Like many other campuses, NWU has moved to a system of centralized advising, with students having faculty advisors assigned rather late in the game, and not having any perceived "need" to contact the faculty advisor. All their registration codes come through the central system advisors. And those advisors are really pushed to get students through in four years and to keep them as happy as possible in that customer service sort of way.
But they seem really easily riled. Mostly, this seems to come from a lack of understanding about how departments work. And, no doubt, from pressures to keep students happy.
So, for example, there's a senior special basketweaving course that some majors absolutely need, about 26 a year. Ideally, this would be taught with a max of 20 students per section. And that's what we do. But that means there are often sections with 12 to 15 students, and that feels like a problem in some ways. First, it means we have an instructor teaching a small student contact hour load, and that feels unfair to the folks whose senior courses are packed full constantly, and who also teach bigger lower division courses. And it means that the faculty member can't teach a bigger lower division general education type course. And the administration wants us to offer lots of those.
So, we've talked about whether we can move to teaching the special course once a year, only in, say, fall. But for next year, the plan is to teach it both semesters.
But holy cow, the central advising folks had a massive panic and were trying to get permission for students who aren't ready for it to take it this spring, because they can't possibly graduate without it and blah blah. I think I've written them three or four emails trying to calm them down, and they seem calmed now. But they needn't have gotten panicked anyway.
My best solution would be to teach it three of four semesters, but I'm not sure that will happen. If it does, then doing a good job advising students will be vital, and I'm not sure our advisors can handle the complexity.
Then there's also the patterned basketweaving major. It's super popular, and students need to take five special courses in patterned basketweaving, starting with a second year course, two third year courses, and two fourth year courses. But students can take two of these at the same time. So, if they don't get into the second year course until their fourth year, they can take the other required basketweaving and general education courses, and then take two third year courses in one semester, or two fourth year courses in one semester.

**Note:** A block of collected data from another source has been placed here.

Crystal & Method & Remark & Young's modulus [GPa] \\
\hline
Al24Sb27Ga11Te38 glass & ML-r2SCAN+rVV10 & a learned potential made the glass & 36.1 \\
65.9WO3–22Ta2O5–12.2ZnO glass (mol%) & ML-r2SCAN+rVV10 & a learned potential made the glass & 50.5 \\
Ti0.94Si0.06O1.66N0.226 glass & ML-r2SCAN+rVV10 & a learned potential made the glass & 134 \\
amorphous Zr55As37Al8 oxide & ML-r2SCAN+rVV10 & a learned potential made the glass & 98 \\
glassy Ni43P25Fe21Co11 & ML-DFT (r2SCAN) & a learned potential made the glass; the modulus is about 15% above a fully relaxed glass's & 134 \\
amorphous As40Ga34Hf13Ge13 oxide & ML-r2SCAN+rVV10 & a learned potential made the glass & 71 \\
glassy Fe79B9C12 & ML-DFT (r2SCAN) & a learned potential made the glass; the modulus is about 15% above a fully relaxed glass's & 171 \\
amorphous Mg62Zr28Ta10 oxide & ML-r2SCAN+rVV10 & a learned potential made the glass & 129 \\
C77Zr23 glass (density 2.424 g/cm³) & ML-r2SCAN+rVV10 & a learned potential made the glass & 233 \\
58Al2O3–42Ga2O3 glass (mol%) & ML-r2SCAN+rVV10 & a learned potential made the glass & 140 \\
glassy Fe69B20Al11 & ML-DFT (r2SCAN) & a learned potential made the glass; the modulus is about 15% above a fully relaxed glass's & 169 \\
53.1ZnO–23.5In2O3–23.5SnO2 glass (mol%) & ML-r2SCAN+rVV10 & a learned potential made the glass & 107 \\
amorphous Si94Lu6 oxide & ML-r2SCAN+rVV10 & a learned potential made the glass & 69 \\
amorphous Sb95Ba5 oxide & ML-r2SCAN+rVV10 & a learned potential made the glass & 72 \\
As25Se75 glass & ML-r2SCAN+rVV10 & a learned potential made the glass & 13.3 \\
amorphous Sb14Si18Te68 & ML-r2SCAN+rVV10 & a learned potential made the glass & 17.8 \\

Approximate values from a learned model for possibly hypothetical materials

- KCuSe2 (potassium copper selenide) (space group R-3m, No. 166): ML-r²SCAN Drude plasma energy ħΩ_p 2.27 eV
- BaRhPb intermetallic (space group Pnma, No. 62): ML-r2SCAN, from the Fermi surface directionally averaged Drude plasma energy 2.88 eV
- Ca3Au11Si4 (calcium gold silicide) (space group P6_3/mmc, No. 194): ML-r²SCAN Drude plasma energy ħΩ_p 3.81 eV
- TiNb2Zn8W intermetallic (space group P321, No. 150): ML-r²SCAN Drude plasma energy ħΩ_p 2.80 eV
- Y6Ir5Au (space group Cmmm): ML-r²SCAN Drude plasma energy ħΩ_p 4.48 eV
- Sr8PdGe2 (strontium palladium germanide) (space group C2/m, No. 12): ML-r²SCAN Drude plasma energy ħΩ_p 1.47 eV
- Nb22Cr6B6Ru17Se3 (space group P3m1, No. 156): ML-r²SCAN Drude plasma energy ħΩ_p 2.00 eV
- Cr32Ni3Al (space group Pmma): ML-r²SCAN Drude plasma energy ħΩ_p 1.81 eV
- Zr8Ti9Hg4 intermetallic (space group Pmmn, No. 59): an ML model of the bands' velocities (r2SCAN, with PBEsol's spin-orbit correction) r2SCAN plasma frequency 1.88 eV
- ordered Ba0.875Ca0.125 (space group Fm-3m, No. 225): ML-r²SCAN Drude plasma energy ħΩ_p 1.62 eV
- Sr2Ru2GaSi (space group P4mm): ML-r²SCAN Drude plasma energy ħΩ_p 2.53 eV
- ScAg3 intermetallic (space group Pmmn, No. 59): ML-r²SCAN Drude plasma energy ħΩ_p 4.40 eV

{"formula": "Rh5NiSi2", "sg": "P-1", "xc": "ML-r2SCAN", "sound velocity v_T (shear mode) [km s⁻¹]": 3.07}
{"formula": "YCoMnO5", "sg": "C2/c", "xc": "ML-HSE06+D3", "net magnetization [μB/atom]": 0.001}
{"formula": "Sn4Se9", "sg": "C2/m", "xc": "ML-r2SCAN+rVV10", "crystal density [g/cm³]": 5.56}
{"formula": "Y3C2O", "sg": "P-3m1", "xc": "ML-r2SCAN", "atomic volume [Å^3/atom]": 15.6}
{"formula": "MgCdS2", "sg": "I-42d", "xc": "ML-r2SCAN+rVV10 and r2SCAN", "electron polaron coupling constant α": 0.77}
{"formula": "Ni4Pd11ZnSb2", "sg": "P4/mmm", "xc": "ML-r2SCAN", "absolute DOS spin polarization at E_F [%]": 25.3}
{"formula": "BeGa2SiN4", "sg": "Pna21", "xc": "ML-r2SCAN", "atomic volume [Å^3/atom]": 9.78}
{"formula": "AlRhO3", "sg": "R-3", "xc": "ML-r2SCAN", "r²SCAN energy gap without spin-orbit interaction [eV]": 2.00}
{"formula": "EuI2", "sg": "P4/n", "xc": "ML-r2SCAN+rVV10", "splitting between the lowest CB and the next like-spin CB [eV]": 0.09}
{"formula": "K2TiSi3O9", "sg": "P63/m", "xc": "ML-HSE06", "estimated direct gap E_g^dir [eV]": 5.21}
{"formula": "BaCuAl3Si3O12", "sg": "P-3", "xc": "ML-r2SCAN", "net magnetization [μB/atom]": 0.000}
{"formula": "TlBa2O4", "sg": "I4/mmm", "xc": "ML-r2SCAN", "E_coh with spin-orbit coupling [eV per atom]": 4.37}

Neural-network predictions (not simulated directly):

| Formula | Functional | Remark | Unrelaxed W_sep [J/m2] |
|---|---|---|---|
| Ni3Ta on amorphous Al2O3 with 7 O/nm² between them | ML-DFT (r2SCAN) | a learned potential made the glass | 2.4 |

AgCu3TiTe4 (P-43m), Ti vacancy by ML-HSE06 (remark: further charges may be stable) -> (0/-) defect level above the top of the valence band 0.42 eV
Ba4Cu2O7 (C2/m) by ML-r²SCAN+U (remark: without LO-TO splitting) -> ω_max(Γ) 572 cm⁻¹
N3Sn2Ti4 (P-6m2) by ML-r²SCAN -> predicted band gap 0.00 eV
Cu2FeO7Sc3 (R3m) by ML-r²SCAN+U (remark: without LO-TO splitting) -> ω_max(Γ) 715 cm⁻¹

Estimates from a network trained on simulations (not simulated directly).

I4/mmm Bi2O2Se(103) on P63mc AlN(11-20) was studied in ML-r2SCAN+rVV10 (remark: this method failed a lab check), where its work of separation per unit area equals 1.44 J/m2.
Li<sub>2</sub>LaInSe<sub>4</sub> [I-42m] was studied in ML-r2SCAN and r2SCAN+rVV10, where its static relative permittivity equals 15.6.
Within ML-DFT-HSE06, Sr<sub>3</sub>Gd<sub>2</sub>W<sub>2</sub>O<sub>12</sub> [Pn-3m] is found to have an enthalpy of formation of -2.85 eV atom⁻¹.
an YTe contact to In<sub>2</sub>AsP(110) was studied in ML-DFT-r2SCAN, where its areal energy density of the interface equals -0.33 J/m2.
{"compound": "orthorhombic La3ReSn3Sb3P", "space_group": "Cmcm, no. 63", "method": "ML-DFT-r2SCAN", "room-temperature resistivity [μΩ-cm]": 62}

Estimates from a network trained on simulations for possibly hypothetical materials

We ran ML-r2SCAN+rVV10 on P42/mnm Bi2MgO6(100) on I4/mmm Ba2ZnN2(110) and found that its interfacial dipole is 4.00 eV.
We ran ML-r2SCAN+rVV10 on tetragonal BaHfN2 (001) with a rhombohedral PtCoO2 (0001) overlayer and found that its interfacial dipole is 4.24 eV.
We ran ML-r2SCAN+rVV10 on cubic boron nitride (110) with a tetragonal barium ditelluride (112) overlayer and found that its interfacial dipole is -0.79 eV.
When cubic cuprous oxide (110) with a tetragonal VNi3 (101) overlayer is calculated with ML-r2SCAN+rVV10, the interfacial dipole is 0.42 eV.
We ran ML-r2SCAN+rVV10 on cubic barium stannate (110) with a hexagonal gallium(II) sulfide (0001) overlayer and found that its interfacial dipole is -0.06 eV.
When orthorhombic germanium selenide (001) with a tetragonal dititanium nitride (210) overlayer, fit 2 is calculated with ML-r2SCAN+rVV10, the interfacial dipole is -0.22 eV.
When Fm-3m NaBr(100) on P4mm BaTiO3(110) is calculated with ML-r2SCAN+rVV10, the interfacial dipole is 0.18 eV.
When cubic aluminum arsenide (110) with a hexagonal Mo2GaC (0001) overlayer is calculated with ML-r2SCAN+rVV10, the interfacial dipole is 0.39 eV.
When tetragonal Mg2NF (101) with a cubic copper niobium selenide (110) overlayer, fit 2 is calculated with ML-r2SCAN+rVV10, the interfacial dipole is 0.95 eV.
When Fm-3m PrN(100) on Pnnm FeSe2(001) is calculated with ML-r2SCAN+rVV10, the interfacial dipole is -1.83 eV.
When orthorhombic Sr2GeSe4 (100) with a rhombohedral calcium hexafluoroplatinate (10-11) overlayer is calculated with ML-r2SCAN+rVV10, the interfacial dipole is 1.08 eV.
We ran ML-r2SCAN+rVV10 on monoclinic Zn3Mo2O9 (001) with a tetragonal HgCdTe2 (001) [zincblende (100)] overlayer, fit 3 and found that its interfacial dipole is -0.44 eV.
We ran ML-r2SCAN+rVV10 on cubic lutetium oxide (110) with an orthorhombic barium zinc fluoride (010) overlayer and found that its interfacial dipole is 0.49 eV.
When cubic magnesium oxide (100) with a cubic neodymium monoselenide (100) overlayer is calculated with ML-r2SCAN+rVV10, the interfacial dipole is 0.61 eV.
We ran ML-r2SCAN+rVV10 on Fm-3m HgF2(100) on P-43m Cu3TaS4(100) and found that its interfacial dipole is 1.90 eV.
When tetragonal platinum(II) sulfide (110) with a monoclinic arsenic telluride (100) overlayer, fit 3 is calculated with ML-r2SCAN+rVV10, the interfacial dipole is -0.96 eV.
When Pm-3m HoRh(110) on P-3m1 Ba5Ta4O15(0001) is calculated with ML-r2SCAN+rVV10, the interfacial dipole is 2.01 eV.
When I4/mmm In(110) on P21/m HfSe3(001) is calculated with ML-r2SCAN+rVV10, the interfacial dipole is -1.02 eV.
We ran ML-r2SCAN+rVV10 on hexagonal gallium(II) sulfide (0001) with a cubic indium monotelluride (111) overlayer and found that its interfacial dipole is 0.01 eV.
We ran ML-r2SCAN+rVV10 on orthorhombic OsAs2 (010) with an orthorhombic titanium monosilicide (210) overlayer and found that its interfacial dipole is -0.37 eV.
We ran ML-r2SCAN+rVV10 on hexagonal chromium disilicide (10-10) with a tetragonal TaMoN (001) overlayer and found that its interfacial dipole is -0.83 eV.
When rhombohedral barium hexafluorostannate (01-12) with a triclinic Te3SeO8 (001) overlayer is calculated with ML-r2SCAN+rVV10, the interfacial dipole is -0.34 eV.
When tetragonal zinc germanium arsenide (101) with a tetragonal magnesium fluoride (101) overlayer is calculated with ML-r2SCAN+rVV10, the interfacial dipole is -0.17 eV.
We ran ML-r2SCAN+rVV10 on Fm-3m CaTe(100) on P-31m BaSb2O6(10-12) and found that its interfacial dipole is -0.28 eV.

Almost all students who have to delay a bit still get through in four years.
This situation is nothing new, of course. We've never been able to offer so many patterned basketweaving courses that all students get to take them the first semester they want to.
And in the old days, all the faculty advisors knew that, and advised students not to panic, and things worked out just fine.
Now, though, there's major panic over in the advising center, and they're upset because an instructor with a course for spring that already has a full waiting list suggested a student (who contacted him about the course) talk to their advisor. What else should they have done? (They're not a TT person, and so aren't expected to do advising, and so they don't know the advising stuff, quite naturally.)
And they're implying that the basketweaving department doesn't know what it's doing and is purposefully scheduling too few patterned basketweaving courses.
The thing is: NWU hired 30 plus advisors, and that means, say, we didn't hire 15 faculty members across the university. Those 15 people could make a whole lot more classes happen, couldn't they? (Even though I don't think there'd be another patterned basketweaving hire.)